A monument was unveiled nearby in 1966, when a Red Army cemetery was also opened in memory of the confrontation. The 21-metre monument depicts a concrete sword, its cross-guard adorned with the faces of soldiers. The cross-guard bears an inscription reading: "1941-1945. To the Soviet soldiers and defenders and liberators of Saaremaa" in Estonian and Russian. The cemetery in Tehumardi features 90 dolomite tablets engraved with the names of the Red Army soldiers who fell.
A couple of hundred metres from the cemetery along the road towards Sõrve, a large granite monument appears on the right-hand side of the road. It was unveiled on 15 July 2012 and placed at the approximate site of the battle.
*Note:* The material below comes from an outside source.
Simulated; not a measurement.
{"formula": "Mo4O11", "space_group": "P1", "property": "orbital make-up of the electronic states", "method": {"name": "r²SCAN+U (U = 2.7 eV on Mo), with Löwdin's projections of the states", "program": "our DFT code", "known_error": "In our tests on eleven compounds of Cr to Ni, VASP's U, which acts on other orbitals than our DFT code's, gave the d states 1 to 9 points more of the valence edge, in one made the lowest empty state another band's, and moved the d states' centre up by up to 0.4 eV and the anion's p down by up to 0.6 in the five where those were compared, while another choice of orbitals often changes a share by 10 to 60% of itself."}, "notes": ["Our DFT code projects the states on free atoms' orbitals, made orthogonal by Löwdin's method, and our own script averages over energy, so counts and shares are approximate.", "A shell's centre is the mean energy of the middle 80% of its filled states, over all its element's atoms, and its marks are the means around their 10% and 90% points. Its count includes its share of the bonds, so a formally empty shell has one too.", "What a shell has below the lowest energy that is counted, as in the 2s bands of N, O and F, is left out, so its count can be short.", "Energies are from the valence-band top, and states are counted down to −12 eV. A shell may have gaps between its marks, so its centre is a mean and needn't be a level. Weight in a distant band can pull a mark far out, and the centre too.", "The U lowers the filled states of the shell that it acts on and raises the empty ones, so these figures depend on its size.", "The shares of the highest filled and the lowest empty state are means over any states that are degenerate with them. Those within 0.3 eV can differ, since a flatter band nearby can outweigh that state.", "The rest of the states lies in shells that aren't named, such as most elements' outer s, or in no orbital, as between the atoms. Most metals' empty p shells aren't projected on, so their neighbours' counts and shares take in part of that weight.", "The remaining notes are on the crystal's structure and ground state.", "The gap in r²SCAN+U may be too narrow, but a U on Mo or W can also open a gap in a crystal that is really a metal.", "r²SCAN+U can choose the wrong magnetic order, or give one to a crystal that really has none.", "With a U, an order of the d orbitals can distort a crystal far more than it really does."], "caution": "The crystal's structure or ground state is in some doubt; see the notes after the results.", "values": {"filled_shells": {"Mo 4d": {"electrons_per_atom": 3.4, "centre_eV": -5.66, "lower_mark_eV": -7.5, "upper_mark_eV": -2.0}, "O 2p": {"electrons_per_atom": 4.7, "centre_eV": -4.42, "lower_mark_eV": -7.0, "upper_mark_eV": -2.5}}, "shares_within_0.3_eV_of_the_valence_band_top_percent": {"Mo 4d": 66, "O 2p": 32, "the rest": 2}, "shares_within_0.3_eV_of_the_conduction_band_bottom_percent": {"Mo 4d": 76, "O 2p": 21, "the rest": 3}, "shares_of_the_highest_filled_state_percent": {"Mo 4d": 60, "O 2p": 37, "the rest": 3}, "shares_of_the_lowest_empty_state_percent": {"Mo 4d": 69, "O 2p": 28, "the rest": 4}}, "structure": {"cell": {"a": 5.533, "b": 6.814, "c": 12.38, "alpha": 86.45, "beta": 89.72, "gamma": 89.97}, "sites": [["Mo", "1a", 0, 0, 0], ["Mo", "1a", 0.0015, 0.314, 0.239], ["Mo", "1a", 0.0042, 0.6648, 0.7669], ["Mo", "1a", 0.0079, 0.3344, 0.5328], ["Mo", "1a", 0.5015, 0.3453, 0.8849], ["Mo", "1a", 0.5056, 0.6614, 0.1246], ["Mo", "1a", 0.5082, 0.0005, 0.657], ["Mo", "1a", 0.5137, 0.6814, 0.4186], ["O", "1a", 0.0014, 0.8345, 0.8954], ["O", "1a", 0.0065, 0.1137, 0.1556], ["O", "1a", 0.0081, 0.2265, 0.3775], ["O", "1a", 0.009, 0.4999, 0.6365], ["O", "1a", 0.245, 0.1522, 0.9591], ["O", "1a", 0.249, 0.1804, 0.5743], ["O", "1a", 0.2538, 0.4628, 0.2081], ["O", "1a", 0.2574, 0.4891, 0.8332], ["O", "1a", 0.2631, 0.8107, 0.0831], ["O", "1a", 0.2643, 0.5296, 0.4487], ["O", "1a", 0.269, 0.8431, 0.7014], ["O", "1a", 0.5054, 0.769, 0.2799], ["O", "1a", 0.5059, 0.8801, 0.5032], ["O", "1a", 0.5086, 0.1673, 0.7634], ["O", "1a", 0.5118, 0.496, 0.0195], ["O", "1a", 0.7386, 0.4525, 0.2123], ["O", "1a", 0.7522, 0.152, 0.9613], ["O", "1a", 0.7528, 0.4917, 0.8297], ["O", "1a", 0.753, 0.8469, 0.6974], ["O", "1a", 0.7544, 0.1906, 0.5715], ["O", "1a", 0.7588, 0.8066, 0.0875], ["O", "1a", 0.7783, 0.5447, 0.4451]], "relaxed_in": "r²SCAN+U (U = 2.7 eV on Mo)", "starting_structure": "a calculated one from the Open Quantum Materials Database"}, "ground_state": {"method": "r²SCAN+U", "program": "our DFT code", "energy_above_hull_meV_per_atom": 4, "magnetic_order": "antiferromagnetic"}, "notes_on_the_results": {"notes": ["The remaining notes are on the crystal's structure and ground state.", "The crystal's relaxation began in space group P2_1 with 30 atoms in the primitive cell, and didn't keep that symmetry.", "The electrons with a U may settle in several states, and this is the lowest that a search found in this cell."]}, "run_times": {"this_property": ["Our DFT code, r²SCAN+U single point with density of states (60 atoms, 48 k-points, 245-point k-mesh for the density of states, spin-polarised): 53 min on 16 vCPUs (Intel Xeon)."]}}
"cell's_moment_by_method_muB": {"r²SCAN+rVV10": 1.4, "rev-vdW-DF2": 0.0, "RPBE": 0.0}, "dipole_e_Å": -0.72}, {"state": "the path's start", "is": "a minimum", "energy_eV": -0.07, "lengths_Å": {"Al65–F69": 3.12, "Al57–F69": 1.77, "Al63–F69": 2.75, "Ru52–F69": 2.23}, "bonded_neighbours_Å": {"Ru52": "F69 2.23, F72 2.33, Al44 2.48, Al63 2.54, Al60 2.55, Al42 2.56, Al57 2.62, Al58 2.67, Ru37 2.88, Ru36 2.89, Ru54 2.92", "Al57": "F69 1.77, Ru49 2.51, Ru36 2.53, Ru51 2.56, Ru38 2.58, Ru52 2.62, Ru54 2.71, Al65 2.84, Al41 2.89, Al63 2.91, Al59 2.99", "Al63": "F73 1.77, Ru34 2.48, Ru36 2.48, Ru52 2.54, Ru50 2.55, Ru55 2.70, Ru49 2.72, Al42 2.81, Al57 2.91, Al61 2.99, Al47 3.00", "Al65": "F66 1.63, Ru51 2.31, Ru49 2.75, Al57 2.84, Al64 2.90", "F69": "Al57 1.77, Ru52 2.23"}, "bader_charges_e": {"Ru52": -1.25, "Al57": 2.18, "Al63": 2.19, "Al65": 1.96, "F69": -0.83}, "moments_muB": {"cell": -1.54, "Ru52": -0.12, "Al57": 0.0, "Al63": 0.01, "Al65": 0.0, "F69": 0.0}, "work_function_eV": 6.01, "dipole_e_Å": -0.65, "other_bonds_since_the_reactants": "Al42–Al63, Ru49–F68, Ru49–F73, Ru50–F75, Ru52–F72, Ru55–F73, Al59–F67 and Al61–F71 formed, and Al48–Al61, Ru49–Ru51, Ru50–F73, Ru53–F72, Ru53–F75, Ru56–F68 and Al57–F67 parted"}, {"state": "the saddle", "is": "a saddle", "energy_eV": 0.02, "lengths_Å": {"Al65–F69": 2.46, "Al57–F69": 1.77, "Al63–F69": 2.91, "Ru52–F69": 2.55}, "angles_deg": {"Al57–F69–Al65": 77, "Al63–F69–Al65": 110, "Ru52–F69–Al65": 148}, "imaginary_wavenumber_per_cm": 181, "bonded_neighbours_Å": {"Ru52": "F72 2.30, Al44 2.49, Al63 2.53, Al60 2.56, Al42 2.57, Al57 2.58, Al58 2.70, Ru37 2.88, Ru36 2.92, Ru54 2.92", "Al57": "F69 1.77, Ru36 2.48, Ru49 2.54, Ru38 2.54, Ru51 2.57, Ru52 2.58, Ru54 2.67, Al65 2.70, Al41 2.87, Al63 2.91, Al59 2.99, Al44 3.12", "Al63": "F73 1.77, Ru34 2.48, Ru36 2.48, Ru52 2.53, Ru50 2.55, Ru55 2.70, Ru49 2.72, Al42 2.79, Al57 2.91, Al61 3.00, Al47 3.02", "Al65": "F66 1.63, Ru51 2.35, Ru49 2.73, Al57 2.70, Al64 3.06", "F69": "Al57 1.77"}, "bader_charges_e": {"Ru52": -1.33, "Al57": 2.21, "Al63": 2.19, "Al65": 2.04, "F69": -0.87}, "moments_muB": {"cell": -1.75, "Ru52": -0.2, "Al57": 0.0, "Al63": 0.01, "Al65": 0.0, "F69": 0.0}, "work_function_eV": 6.06, "dipole_e_Å": -0.68, "other_bonds_since_the_reactants": "Al42–Al63, Ru49–F68, Ru49–F73, Ru50–F75, Ru52–F72, Ru55–F73, Al59–F67 and Al61–F71 formed, and Al48–Al61, Ru49–Ru51, Ru50–F73, Ru53–F72, Ru53–F75, Ru56–F68 and Al57–F67 parted"}, {"state": "the path's end", "is": "a minimum", "energy_eV": -0.35, "lengths_Å": {"Al65–F69": 1.8, "Al57–F69": 1.9, "Al63–F69": 3.38, "Ru52–F69": 3.37}, "bonded_neighbours_Å": {"Ru52": "F72 2.36, Al44 2.49, Al63 2.53, Al42 2.53, Al60 2.57, Al57 2.60, Al58 2.73, Ru37 2.78, Ru36 2.88, Ru54 2.93, Ru50 3.08", "Al57": "F69 1.90, Ru36 2.54, Ru49 2.56, Ru52 2.60, Ru38 2.61, Ru54 2.63, Ru51 2.63, Al65 2.68, Al63 2.88, Al41 2.98, Al59 3.02, Al44 3.17", "Al63": "F73 1.77, Ru36 2.48, Ru34 2.49, Ru52 2.53, Ru50 2.54, Ru55 2.70, Ru49 2.71, Al42 2.82, Al57 2.88, Al61 3.01, Al47 3.02", "Al65": "F66 1.64, F69 1.80, Ru51 2.39, Ru49 2.85, Al57 2.68, Al64 3.12", "F69": "Al65 1.80, Al57 1.90"}, "bader_charges_e": {"Ru52": -1.51, "Al57": 2.12, "Al63": 2.19, "Al65": 2.24, "F69": -0.93}, "moments_muB": {"cell": -2.66, "Ru52": -0.64, "Al57": 0.0, "Al63": 0.0, "Al65": 0.0, "F69": 0.0}, "work_function_eV": 6.04, "dipole_e_Å": -0.67, "other_bonds_since_the_reactants": "Al42–Al63, Ru49–F68, Ru49–F73, Ru50–F75, Ru52–F72, Ru55–F73, Al59–F67 and Al61–F71 formed, and Al48–Al61, Ru49–Ru51, Ru50–F73, Ru53–F72, Ru53–F75, Ru56–F68 and Al57–F67 parted"}, {"state": "the surface after the step", "is": "a minimum", "bonded_neighbours_Å": {"Ru52": "F75 2.31, F72 2.40, Al60 2.54, Al44 2.55, Al42 2.55, Al57 2.58, Al63 2.62, Al58 2.71, Ru36 2.89, Ru37 2.92, Ru50 2.94, Ru54 2.95", "Al57": "F71 1.88, F72 1.95, Ru36 2.51, Ru51 2.55, Ru52 2.58, Ru49 2.58, Ru54 2.60, Ru38 2.61, Al63 2.86, Al59 2.95, Al41 2.95, Al44 3.10", "Al63": "F68 1.91, F72 1.94, Ru49 2.55, Ru36 2.55, Ru34 2.58, Ru55 2.58, Ru50 2.62, Ru52 2.62, Al61 2.86, Al57 2.86, Al47 2.97, Al42 3.10"}, "bader_charges_e": {"Ru52": -1.3, "Al57": 2.27, "Al63": 2.24}, "moments_muB": {"cell": -0.73, "Ru52": -0.04, "Al57": 0.0, "Al63": 0.01}, "work_function_eV": 5.36, "cell's_moment_by_method_muB": {"r²SCAN+rVV10": 0.7, "rev-vdW-DF2": 0.0, "RPBE": 0.0}, "dipole_e_Å": -0.29}, {"state": "the leaving gas", "is": "a molecule of AlF₂", "lengths_Å": {"Al65–F69": 1.64}, "bonded_neighbours_Å": {"Al65": "F69 1.64, F66 1.64", "F69": "Al65 1.64"}, "bader_charges_e": {"Al65": 1.78, "F69": -0.89}, "moments_muB": {"molecule": 1.0, "Al65": 0.87}, "homo_lumo_gap_eV": {"r²SCAN+rVV10": 2.51}}]}, "structures": {"about": "Positions in Å of the reacting groups and the atoms that hold them, with the vacuum along +z. The minima and saddles are r²SCAN+rVV10's.", "the path's start": "Ru49 2.93 4.10 12.35; Ru51 6.07 4.19 12.23; Ru52 3.09 8.40 12.23; Al57 4.40 6.13 12.34; Al63 1.50 6.42 12.22; Al64 4.52 2.12 12.14; Al65 4.93 4.08 14.24; F66 4.57 4.01 15.83; F69 3.71 6.91 13.77", "the saddle": "Ru49 2.92 4.11 12.31; Ru51 6.05 4.21 12.23; Ru52 3.09 8.40 12.24; Al57 4.40 6.18 12.27; Al63 1.50 6.43 12.21; Al64 4.52 2.15 12.17; Al65 4.84 4.38 14.23; F66 4.50 4.27 15.83; F69 3.87 6.62 13.89", "the path's end": "Ru49 2.92 4.11 12.29; Ru51 6.07 4.21 12.20; Ru52 3.03 8.44 12.17; Al57 4.38 6.22 12.37; Al63 1.51 6.42 12.22; Al64 4.53 2.16 12.18; Al65 4.93 4.42 14.28; F66 4.77 3.82 15.80; F69 4.18 6.06 14.26"}, "notes_on_the_results": {"doubts": ["In r²SCAN+rVV10 this slab is slightly lower with weak magnetic moments, which may be an artefact of the functional.", "The program warned of the electronic state or energy of the surface after the step (unconfirmed state)."]}, "run_times": ["search for an adatom's site with the learned potential PET-MAD and D3(BJ), 2 runs (75 atoms): 570 to 848 s each on 16 vCPUs (AMD EPYC, Intel Xeon).", "r²SCAN+rVV10 relaxation, with the learned potential PET-MAD choosing the steps, 16 runs (72 to 75 atoms): 249 to 4,268 s each on 16 vCPUs (AMD EPYC, Intel Xeon, Intel Xeon 6975P-C).", "r²SCAN+rVV10 single point, with a search for lower electronic states, 19 runs (72 to 75 atoms): 600 to 2,151 s each on 16 vCPUs (AMD EPYC, Intel Xeon, Intel Xeon 6975P-C).", "r²SCAN+rVV10 relaxations of a molecule in the DFT code, from several shapes and spins (3 atoms): 200 s on 8 vCPUs (AMD EPYC).", "starts for a second search with the learned potential PET-MAD and D3(BJ), 2 runs (75 atoms): 174 to 278 s each on 8 vCPUs (AMD EPYC, Intel Xeon).", "searches for saddles and their ends with a learned potential, and not DFT, 2 runs (75 atoms): 32 to 34 s each on one shared H100.", "single points on a second search's paths with the learned potential PET-MAD and D3(BJ), 2 runs (75 atoms): 79 to 80 s each on 4 vCPUs (AMD EPYC, Intel Xeon).", "search for the step's paths with the learned potential PET-MAD and D3(BJ), 2 runs (75 atoms): 357 to 1,100 s each on 16 vCPUs (AMD EPYC, Intel Xeon).", "r²SCAN+rVV10 search for saddles and their ends in the DFT code, with the learned potential PET-MAD choosing the steps (75 atoms): 6,907 s on 16 vCPUs (AMD EPYC).", "relaxations with the learned potential PET-MAD and D3(BJ) (72 atoms): 667 s on 8 vCPUs (AMD EPYC).", "r²SCAN+rVV10 relaxation of a molecule in the DFT code, with the learned potential PET-MAD choosing the steps, 2 runs (3 atoms): 40 to 180 s each on 8 vCPUs (AMD EPYC, Intel Xeon).", "r²SCAN+rVV10 single point of a molecule in the DFT code, with a search for lower electronic states, 2 runs (3 atoms): 33 to 93 s each on 8 vCPUs (AMD EPYC, Intel Xeon).", "rev-vdW-DF2 single point of a molecule in the DFT code, with a search for lower electronic states (3 atoms): 59 s on 8 vCPUs (Intel Xeon).", "RPBE single point of a molecule in the DFT code, with a search for lower electronic states (3 atoms): 21 s on 8 vCPUs (Intel Xeon).", "rev-vdW-DF2 single point, with a search for lower electronic states, 2 runs (75 atoms): 172 to 307 s each on 16 vCPUs (AMD EPYC, Intel Xeon).", "RPBE single point, with a search for lower electronic states, 2 runs (75 atoms): 254 to 255 s each on 16 vCPUs (AMD EPYC).", "rev-vdW-DF2 single points on 4 structures in the DFT code, with a search for lower electronic states (75 atoms): 991 s on 16 vCPUs (AMD EPYC).", "RPBE single points on 4 structures in the DFT code, with a search for lower electronic states (75 atoms): 3,552 s on 16 vCPUs (AMD EPYC 9755).", "r²SCAN+rVV10 force constants by finite differences in the DFT code, 5 runs (72 to 75 atoms): 2,909 to 5,233 s each on 16 vCPUs (AMD EPYC, AMD EPYC 9755, Intel Xeon, Intel Xeon 6975P-C).", "r²SCAN+rVV10 force constants by finite differences in the DFT code (3 atoms): 181 s on 8 vCPUs (Intel Xeon)."]}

The monument bears a tablet reading: "Here, on 8 October 1944, the Night Battle of Tehumardi broke out."
The cemetery in Tehumardi has been removed in 2024, but the memorial pillar remains, albeit with some of the text partially obscured.
In my youth (I am 67 now) I knew a participant of that battle Nikolai (everyone called him Kolya) Rosmann. Sometimes Kolya recalled this massacre (according to Kolya, you can’t call it anything else) when he was drunk. They cut and beat the enemy in pitch darkness, identifying him by touch, by his hair, if he had a bald head, then he was one of us, if he had a haircut, then he was a German, take that! The battlefield was filled with shouts and curses in Estonian and German, groans of the wounded, shooting, but mostly they fought hand-to-hand. The Estonians won. Kolya also recalled such little things as how in the darkness his hand accidentally fell into a German’s coat pocket, and there was a harmonica there, and we grappled with this German, I beat him. Kolya did not specify how exactly he did it.